I think it's time I got out there and got a life again but where do you start when youre 39 and a single parent, I don't have friends who invite me out - to the occasional party maybe but not "come down the pub". TBH I don't have that many friends at all, not even ones that invite me round to their house. I work with people who I'd rather not spend time with and others I know are just "content marrieds". Oh there is one friend but I just go round to her house occasionally as I cant do with going out and looking after her as she gets falling down drunk and hangs off strange men.

 

As yes men, I remember them. I wouldn't mind meeting a few, I have this sexy new and with my clothes on I look good - a different matter with them off but I'm orking on that, gym 3 times a week and a lot of research into boob jobs (NOTHING will tone them!). How on earth do you meet them though when Saturday night is Casualty night?

 

I sound a lot more miserable that I am, just puzzled over how I got here and how I move on from here. I could go out any night I wanted as there is a live in babysitter in the annexe (well she's in bed in there and James is in bed upstairs!) but all I manage is the odd school function - like concerts and plays.

 

Anyone know any good ways of suddenly getting the occasional social invitation?

 

 

 

I know exactly where you are coming from I'm a billy no-mates atm but I am married to a fab bloke ....yet it's not enough .

 

My family all live at different ends of the map and girlies need girlies to laugh with ...

 

i'm real lonely ..for a good girlfriend ..Like you the people I work with are just not my type (I have a young head on me ) we don't have anything in common and tbh when you've been at work with them all day the last thing you really want to do is carry on into the evening ..it would be different if .we were on the same level ..but we're not.

 

I feel really embarrassed that I haven't got a wide circle of friends like some people have ,but my hubby says the same as some on here that you think that your'e the only one and actually you're not .it's just a phase in life that atm it's all work, work work.the kids are growing up now but things will change ....but it's so flippin hard my only friends are virtual on the chicken forums .(how sad am I?)

········

WORK TASK 1: Using the text about social life and friendship, explain in one to three sentences why the writer who is 39 visits one friend at her house but does not want to go out with her.
WORK TASK 2: How often does the 39-year-old writer in the text about social life and friendship go to the gym?

PROVIDED DATA:
········

better than predicting none, and Fe, Co and Ni on silica came out about 1 J/m² too low. So the least change is supported only for a change of metal. A single contact angle, fitted to all pairs, does better, at 0.60. Pairs that reacted in the laboratory were left out, though some are allowed here, such as Ti on MgO. The angle was not scored, and the height and the barrier are unchecked. Three pairs that were found later, on Y₂O₃ and BaTiO₃, were missed by 0.4 to 0.6 J/m², and leave those figures nearly as they are. Only 16 of the listed crystals were compared, so the rest are unchecked, as are films of Sb, Bi and compounds.", "properties": {"work of adhesion": {"bar": "missed, with an error in a change of 0.73 J/m² where at most 0.45 was allowed, and 73% of signs right where 80% were needed", "least_change_taken_as_resolved": "0.8 J/m²"}}, "failed": {"a work of adhesion's change between two substrates": "an error in a change of 0.68 J/m², against a bar of 0.45 and 0.60 for predicting no change"}}, "known_limit": "The work to part is the strained film's, while the metal's surface energy is the unstrained one. The contact angle, the cap on the work of adhesion and any interface energy therefore mix the two, and may be biased where the strain changes the film's area by over 5%, as it does in this cell. The size of that bias wasn't calculated.", "warnings": ["This method makes chromium far too magnetic, with 2.4 to 2.8 μB inside test films and a lattice constant of 2.945 Å in our DFT code, and 2.7 μB and 2.950 Å for the crystal in VASP, against a measured 0.62 μB and 2.884 Å (as quoted by Harris-Lee et al. 2021, arXiv:2103.02532). Held nonmagnetic, in cells of other strains, its surface energy was a quarter higher, and its work to part about 0.1 J/m² higher on three oxides and 1.0 higher on one nitride. So its values needn't be real chromium's.", "The pair was screened for reactions by a potential with no spin, which can miss this metal's."], "work_of_adhesion_J_per_m2": 1.52, "work_to_part_J_per_m2": 1.52, "work_to_part_before_sides_relax_J_per_m2": 2.12, "work_to_part_by_PET_MAD_J_per_m2": 1.53, "given_back_as_sides_relax_J_per_m2": {"film": 0.28, "ceramic": 0.32}, "contact_angle_degrees": 121, "metal_surface_energy_J_per_m2": 3.13, "ceramic_surface_energy_mean_of_both_faces_J_per_m2": 2.01, "first_layer_above_highest_ceramic_atom_angstrom": 2.0, "first_layer_to_nearest_ceramic_atom": {"Cr–Hf": {"least_angstrom": 2.6, "mean_angstrom": 3.07, "film_atoms": 18, "film_atoms_near_the_least": 7, "near_means_within_angstrom": 0.35}, "Cr–O": {"least_angstrom": 2.12, "mean_angstrom": 2.57, "film_atoms": 18, "film_atoms_near_the_least": 11, "near_means_within_angstrom": 0.35}, "Cr–Si": {"least_angstrom": 3.01, "mean_angstrom": 3.66, "film_atoms": 18, "film_atoms_near_the_least": 6, "near_means_within_angstrom": 0.35}}, "in_the_top_angstrom_of_a_cell_of_the_bare_face": "4 O, 1 Hf and 1 Si", "area_angstrom2": 116.5, "film_principal_strains": [0.0511, 0.004], "angle_as_laid_between_film_shortest_in_plane_bond_and_face_shortest_repeat_degrees": 19.5, "k_mesh": [3, 2, 1], "electron_barrier_with_HSE06_edges_eV": 2.99, "ceramic_HSE06_gap_on_its_mesh_eV": 7.3, "barrier_range_over_the_middle_atoms_eV": 0.98, "barrier_definition": "The bulk's HSE06 conduction edge, lined up on the electrostatic potential at the slab's middle atoms, less the slab's r²SCAN+rVV10 Fermi level. The range is the span of those atoms' line-ups. That span is between single sites of a thin, relaxed slab, and isn't the mean's error. In 173 test designs the innermost atoms alone moved the mean by at most about 0.25 eV.", "bulk_HSE06_and_r2SCAN_edges_seconds_on_16_CPUs": 36, "structure_relaxed_by_PET_MAD": {"cell_angstrom": [[-7.13, 5.278, 0.0], [-7.814, -10.556, 0.0], [0.0, 0.0, 26.14]], "elements": ["Hf", "Hf", "Hf", "Hf", "O", "O", "O", "O", "O", "O", "O", "O", "O", "O", "O", "O", "O", "O", "O", "O", "Si", "Si", "Si", "Si", "Si", "Si", "Si", "Si", "O", "O", "O", "O", "O", "O", "O", "O", "O", "O", "O", "O", "O", "O", "O", "O", "Hf", "Hf", "Hf", "Hf", "Hf", "Hf", "Hf", "Hf", "O", "O", "O", "O", "O", "O", "O", "O", "O", "O", "O", "O", "O", "O", "O", "O", "Si", "Si", "Si", "Si", "Si", "Si", "Si", "Si", "O", "O", "O", "O", "O", "O", "O", "O", "O", "O", "O", "O", "O", "O", "O", "O", "Hf", "Hf", "Hf", "Hf", "Cr", "Cr", "Cr", "Cr", "Cr", "Cr", "Cr", "Cr", "Cr", "Cr", "Cr", "Cr", "Cr", "Cr", "Cr", "Cr", "Cr", "Cr", "Cr", "Cr", "Cr", "Cr", "Cr", "Cr", "Cr", "Cr", "Cr", "Cr", "Cr", "Cr", "Cr", "Cr", "Cr", "Cr", "Cr", "Cr", "Cr", "Cr", "Cr", "Cr", "Cr", "Cr", "Cr", "Cr", "Cr", "Cr", "Cr", "Cr", "Cr", "Cr", "Cr", "Cr", "Cr", "Cr", "Cr", "Cr", "Cr", "Cr", "Cr", "Cr", "Cr", "Cr", "Cr", "Cr", "Cr", "Cr", "Cr", "Cr", "Cr", "Cr", "Cr", "Cr"], "positions_angstrom": [[-8.638, -3.817, 5.626], [-3.12, -3.817, 5.626], [-4.731, 1.461, 5.626], [-7.027, -9.095, 5.626], [-7.653, -2.081, 5.501], [-2.135, -2.081, 5.501], [-11.56, -7.359, 5.501], [-6.042, -7.359, 5.501], [-6.104, 0.012, 5.5], [-0.586, 0.012, 5.5], [-10.011, -5.266, 5.5], [-4.492, -5.266, 5.5], [-4.743, -2.616, 5.895], [-6.354, 2.662, 5.895], [-8.65, -7.894, 5.895], [-10.261, -2.616, 5.895], [-7.083, -4.969, 6.289], [-8.694, 0.309, 6.289], [-3.176, 0.309, 6.289], [-12.601, -4.969, 6.289], [-7.352, -0.684, 6.246], [-1.834, -0.684, 6.246], [-11.259, -5.962, 6.246], [-5.741, -5.962, 6.246], [-10.205, -2.658, 7.476], [-4.687, -2.658, 7.476], [-6.298, 2.62, 7.476], [-8.594, -7.935, 7.476], [-8.87, -3.647, 7.64], [-3.351, -3.647, 7.64], [-4.963, 1.631, 7.64], [-7.258, -8.925, 7.64], [-7.235, -0.771, 7.919], [-1.716, -0.771, 7.919], [-11.142, -6.049, 7.919], [-5.623, -6.049, 7.919], [-5.956, -3.239, 8.279], [-7.567, 2.039, 8.279], [-9.863, -8.517, 8.279], [-11.474, -3.239, 8.279], [-10.02, -1.275, 8.279], [-4.501, -1.275, 8.279], [-6.113, 4.003, 8.279], [-8.408, -6.553, 8.279], [-7.362, -4.763, 8.593], [-8.973, 0.515, 8.593], [-3.455, 0.515, 8.593], [-12.88, -4.763, 8.593], [-6.268, -1.494, 9.623], [-7.87, 3.79, 9.618], [-10.186, -6.776, 9.622], [-11.777, -1.482, 9.593], [-9.118, -5.004, 10.01], [-10.728, 0.247, 10.122], [-5.16, 0.257, 10.063], [-14.59, -4.974, 10.089], [-7.674, -3.056, 10.06], [-9.268, 2.23, 10.04], [-3.735, 2.248, 10.024], [-13.131, -2.994, 10.082], [-8.061, -0.221, 10.342], [-2.387, -0.114, 10.303], [-11.913, -5.445, 10.334], [-6.316, -5.572, 10.472], [-4.73, -2.618, 10.61], [-6.34, 2.604, 10.604], [-8.65, -7.878, 10.673], [-10.301, -2.594, 10.721], [-8.998, -3.613, 10.821], [-3.434, -3.589, 10.855], [-5.009, 1.673, 10.83], [-7.313, -8.825, 10.862], [-7.86, -0.344, 11.963], [-2.239, -0.26, 11.921], [-11.863, -5.613, 11.963], [-6.265, -5.499, 12.123], [-6.554, -1.279, 11.805], [-8.193, 3.904, 11.852], [-10.544, -6.581, 11.898], [-12.083, -1.105, 12.547], [-8.989, -3.809, 12.433], [-3.392, -3.593, 12.486], [-4.881, 1.692, 12.448], [-7.184, -8.765, 12.481], [-8.987, -1.046, 12.924], [-3.565, -0.8, 12.643], [-13.163, -6.207, 12.711], [-7.593, -6.097, 12.937], [-6.178, -4.001, 12.72], [-7.554, 1.004, 12.787], [-1.826, 0.982, 12.884], [-11.634, -4.307, 12.943], [-5.04, -2.26, 12.683], [-6.683, 2.843, 12.661], [-9.011, -7.605, 12.759], [-10.554, -2.484, 12.864], [-12.592, 4.271, 15.053], [-8.556, 3.116, 14.936], [-11.858, 7.005, 14.673], [-13.425, 1.48, 14.758], [-9.625, -0.017, 14.703], [-14.473, -1.415, 14.912], [-17.544, 2.625, 15.416], [-15.343, -4.512, 14.718], [-18.177, -0.11, 14.762], [-14.079, 6.362, 14.788], [-10.44, 4.799, 14.632], [-5.951, 4.21, 14.828], [-15.032, 3.427, 14.824], [-10.96, 2.038, 14.894], [-15.894, 0.51, 14.478], [-11.87, -0.774, 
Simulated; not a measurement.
{"material": "amorphous Hf₄₂Al₄₀Zr₁₈ oxide", "family": "amorphous high-κ oxides", "design": {"base": "Hf", "second": "Al", "second_percent": 40, "third": "Zr", "third_percent": 18, "fourth": null, "fourth_percent": 0, "nitrogen": 0}, "nominal_atomic_percent": {"Al": 14.29, "Hf": 15.0, "O": 64.29, "Zr": 6.43}, "method": "One cell of this glass, which learned potentials quenched from the melt and DFT then relaxed. One cell's values scatter about the glass's. Springs kept the hot anions from pairing. So fast a quench leaves more disorder than a real glass has, and the composition may really crystallise or unmix. VASP then calculated the cells in r²SCAN+rVV10 at one k-point, without spin. A cell counts as relaxed if no force is over 0.15 eV/Å. A learned potential proposes how the ions follow a strain or a field, and directions in which it slides are pinned. That can leave one cell's modulus a fifth too high. The moduli are Voigt's averages, an upper bound. Neighbours are counted within 1.32 times the cation's usual distance to its three nearest anions, and their means are over the cations. The mean bond length averages each kind of bond's median. The formation energy is from the elements' crystals and molecules, whose runs had their own cutoff and k-meshes, with no correction. The electrons' responses are plain r²SCAN's. The spectrum is of independent electrons on a finer mesh, with the empty bands raised by HSE06's shift. Tauc's line is fitted where α is 30,000 to 200,000 per cm, and no gap is given where it ends well below the cells' lowest transitions. The index is at 633 nm, from ε∞ in a finite field, with that spectrum's dispersion.", "check_against_measurements": {"summary": "Against measurements on dense films and bulk glasses of oxides and oxynitrides, this method's mean error, and its root-mean-square error in a change, were: density 1% low and 5% (45 cases); Young's modulus 18% low and 21% (29 cases); index 1% high and 3% (34 cases); dielectric constant κ 3% low and 37% (76 cases); Tauc gap 13% low and 23% (31 cases, and 1 with no value). Over amorphous materials of all sorts, they were 1% high and 2% for 50 bond lengths, and 1% high and 13% for 53 coordination numbers. No formation energy or thermal conductivity was compared.", "properties": {"density": {"bar": "met", "least_change_taken_as_resolved": "12%"}, "Young's modulus": {"bar": "missed, with an error in a change of 21% (23% among films), against a bar of 11% and 64% for predicting no change", "least_change_taken_as_resolved": "26%"}, "refractive index": {"bar": "missed, with an error in a change of 4.1% among films, against a bar of 3.5% and 19% for predicting no change", "least_change_taken_as_resolved": "7%"}, "dielectric constant κ": {"bar": "missed, with an error in a change of 37% (45% among films), against a bar of 15% and 90% for predicting no change", "least_change_taken_as_resolved": "57%"}, "Tauc gap": {"bar": "missed, with an error in a change of 23%, against a bar of 9% and 39% for predicting no change", "least_change_taken_as_resolved": "26%"}, "mean bond length": {"bar": "missed, with an error in a change of 2.7% among films, against a bar of 2% and 22% for predicting no change", "least_change_taken_as_resolved": "4%"}, "mean coordination number": {"bar": "missed, with an error in a change of 13% (15% among films), against a bar of 10% and 69% for predicting no change", "least_change_taken_as_resolved": "17%"}}}, "atoms_in_the_cell": {"Al": 14, "Hf": 15, "O": 63, "Zr": 6}, "density_g_per_cm3": 6.778, "youngs_modulus_gpa": 162.994, "mean_coordination": 5.857, "mean_bond_length_angstrom": 2.019, "formation_energy_ev_per_atom": -3.552, "static_dielectric_constant": 16.746, "refractive_index": 1.988, "tauc_gap_ev": 5.53, "bulk_modulus_gpa": 135.745, "shear_modulus_gpa": 62.696, "electronic_dielectric_constant": 3.851, "hse06_gap_between_levels_at_gamma_ev": 5.403, "failures": [], "structure_from_the_learned_potential": {"cubic_cell_side_angstrom": 10.426, "positions_angstrom": {"Al": [[6.027, 5.047, 4.653], [4.517, 5.051, 2.023], [3.379, 4.192, 4.956], [5.557, 7.642, 2.532], [0.475, 8.35, 7.056], [0.508, 5.759, 5.321], [1.51, 4.429, 2.594], [1.81, 1.224, 4.722], [4.62, 2.162, 3.47], [9.342, 5.469, 7.633], [1.774, 9.841, 9.682], [9.041, 9.435, 9.35], [5.382, 0.513, 1.152], [3.267, 7.2, 4.875]], "Hf": [[7.252, 10.148, 3.321], [7.936, 7.894, 5.949], [2.075, 5.17, 7.993], [8.056, 2.335, 8.915], [10.133, 4.397, 0.204], [9.41, 0.624, 6.32], [6.171, 1.832, 6.174], [6.299, 9.906, 8.621], [0.864, 7.437, 0.725], [9.306, 3.357, 4.559], [3.203, 10.042, 6.931], [1.599, 2.006, 8.456], [7.752, 6.517, 9.94], [7.364, 3.13, 1.741], [3.18, 9.678, 2.832]], "O": [[0.388, 9.436, 5.599], [1.986, 4.689, 6.0], [4.005, 1.052, 2.152], [7.482, 0.787, 7.434], [4.127, 8.076, 3.655], [6.999, 7.15, 1.304], [4.33, 6.848, 1.455], [0.894, 3.085, 1.646], [3.201, 3.348, 8.263], [0.996, 1.01, 10.259], [3.024, 10.249, 4.764], [1.724, 9.002, 8.033], [0.476, 6.517, 7.175], [3.947, 5.761, 8.164], [9.631, 4.648, 6.131], [1.072, 5.523, 1.328], [8.348, 4.975, 1.257], [4.82, 8.351, 8.776], [7.057, 8.094, 3.693], [8.084, 2.143, 5.566], [7.668, 4.478, 3.855], [0.871, 3.946, 9.022], [8.223, 9.829, 5.118], [9.809, 6.409, 9.994], [8.706, 4.42, 8.909], [3.653, 8.059, 6.376], [1.984, 6.561, 9.549], [6.367, 3.146, 7.715], [1.536, 7.108, 4.742], [4.986, 0.48, 7.09], [0.329, 4.68, 3.858], [5.836, 1.024, 4.264], [0.1, 9.082, 10.188], [8.129, 0.44, 9.715], [5.323, 0.533, 9.897], [1.943, 1.217, 6.588], [6.574, 3.135, 10.271], [3.013, 2.509, 4.322], [6.364, 8.657, 6.844], [2.702, 8.752, 0.319], [4.275, 5.778, 5.355], [5.776, 5.879, 3.112], [8.277, 6.813, 7.674], [8.969, 2.403, 2.796], [9.107, 2.599, 0.309], [3.132, 4.79, 3.181], [6.883, 1.139, 1.828], [2.902, 0.519, 8.808], [7.57, 8.47, 9.526], [5.4, 3.415, 2.411], [5.491, 9.414, 2.072], [9.395, 9.211, 7.581], [9.389, 7.056, 4.701], [9.708, 7.413, 2.157], [1.585, 8.416, 2.466], [9.941, 1.787, 7.934], [1.339, 0.479, 3.016], [6.072, 5.866, 9.067], [6.697, 6.25, 5.764], [5.176, 3.484, 5.085], [0.105, 1.768, 4.981], [9.204, 10.089, 2.621], [4.129, 4.687, 0.314]], "Zr": [[0.038, 8.702, 3.67], [10.381, 1.289, 1.633], [8.129, 6.383, 2.846], [5.048, 4.006, 9.116], [3.882, 7.063, 9.998], [5.242, 6.975, 7.107]]}}, "structure_relaxed_by_dft": {"cubic_cell_side_angstrom": 10.414, "positions_angstrom": {"Al": [[6.021, 5.037, 4.651], [4.51, 5.044, 2.022], [3.367, 4.186, 4.956], [5.568, 7.628, 2.52], [0.475, 8.344, 7.047], [0.493, 5.762, 5.314], [1.509, 4.419, 2.586], [1.805, 1.2, 4.704], [4.605, 2.154, 3.467], [9.333, 5.455, 7.64], [1.783, 9.839, 9.668], [9.029, 9.422, 9.35], [5.382, 0.527, 1.141], [3.261, 7.193, 4.855]], "Hf": [[7.244, 10.137, 3.314], [7.94, 7.889, 5.954], [2.062, 5.179, 7.985], [8.037, 2.34, 8.911], [10.127, 4.38, 0.216], [9.393, 0.628, 6.316], [6.161, 1.831, 6.168], [6.29, 9.894, 8.607], [0.882, 7.425, 0.721], [9.303, 3.346, 4.557], [3.2, 10.025, 6.917], [1.59, 2.013, 8.43], [7.749, 6.503, 9.931], [7.353, 3.131, 1.751], [3.195, 9.653, 2.801]], "O": [[0.377, 9.428, 5.596], [1.974, 4.692, 5.987], [4.003, 1.053, 2.141], [7.471, 0.791, 7.429], [4.136, 8.061, 3.64], [7.006, 7.149, 1.31], [4.336, 6.832, 1.445], [0.882, 3.073, 1.652], [3.185, 3.358, 8.254], [0.979, 1.014, 10.227], [3.021, 10.225, 4.751], [1.723, 8.989, 8.026], [0.467, 6.516, 7.173], [3.943, 5.753, 8.137], [9.625, 4.637, 6.134], [1.086, 5.508, 1.317], [8.348, 4.968, 1.265], [4.792, 8.375, 8.741], [7.06, 8.084, 3.688], [8.072, 2.148, 5.566], [7.659, 4.461, 3.861], [0.846, 3.952, 8.997], [8.2, 9.832, 5.113], [9.809, 6.395, 9.985], [8.678, 4.42, 8.921], [3.651, 8.055, 6.351], [2.001, 6.559, 9.536], [6.362, 3.15, 7.712], [1.53, 7.112, 4.751], [4.984, 0.472, 7.072], [0.317, 4.692, 3.841], [5.825, 1.027, 4.257], [0.104, 9.072, 10.182], [8.12, 0.439, 9.707], [5.327, 0.567, 9.873], [1.924, 1.209, 6.571], [6.567, 3.143, 10.272], [3.0, 2.503, 4.315], [6.366, 8.65, 6.837], [2.716, 8.758, 0.327], [4.273, 5.778, 5.344], [5.781, 5.865, 3.104], [8.257, 6.795, 7.683], [8.957, 2.391, 2.797], [9.087, 2.587, 0.318], [3.124, 4.792, 3.185], [6.881, 1.14, 1.827], [2.901, 0.528, 8.787], [7.556, 8.457, 9.52], [5.391, 3.41, 2.426], [5.489, 9.406, 2.056], [9.372, 9.195, 7.577], [9.387, 7.033, 4.714], [9.714, 7.396, 2.161], [1.609, 8.371, 2.468], [9.919, 1.802, 7.92], [1.333, 0.444, 3.006], [6.027, 5.892, 9.111], [6.699, 6.244, 5.757], [5.162, 3.483, 5.096], [0.102, 1.75, 4.96], [9.19, 10.068, 2.603], [4.11, 4.646, 0.329]], "Zr": [[0.058, 8.691, 3.654], [10.342, 1.269, 1.614], [8.129, 6.367, 2.857], [5.033, 3.997, 9.112], [3.906, 7.057, 9.971], [5.232, 6.972, 7.079]]}}, "run_times": ["melt and quench on the learned potential PET-MAD-S 1.6 (with VASP's single points, to correct its pressure), 6 runs (98 to 101 atoms): 3,553 to 6,441 s each on 4 vCPUs (AMD EPYC, Intel Xeon).", "r²SCAN+rVV10 relaxation in VASP, 6 runs (98 to 101 atoms): 287 to 472 s each on 16 vCPUs (AMD EPYC).", "r²SCAN response to a field in VASP, 4 runs (98 to 101 atoms): 1,171 to 2,172 s each on 16 vCPUs (AMD EPYC).", "r²SCAN+rVV10 force constants in VASP, 4 runs (98 to 101 atoms): 373 to 695 s each on 16 vCPUs (AMD EPYC, Intel Xeon).", "r²SCAN+rVV10 elastic constants in VASP, 6 runs (98 to 101 atoms): 635 to 1,006 s each on 16 vCPUs (AMD EPYC, Intel Xeon).", "HSE06 levels in VASP, 4 runs (98 to 101 atoms): 140 to 224 s each on 16 vCPUs (AMD EPYC, Intel Xeon).", "r²SCAN optical spectrum in VASP, 4 runs (98 to 101 atoms): 529 to 930 s each on 16 vCPUs (AMD EPYC, Intel Xeon)."]}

········

TASK SOLUTION 1: The friend gets falling down drunk and hangs off strange men when they go out. The writer can't do with going out and having to look after her.

TASK SOLUTION 2: 3 times a week.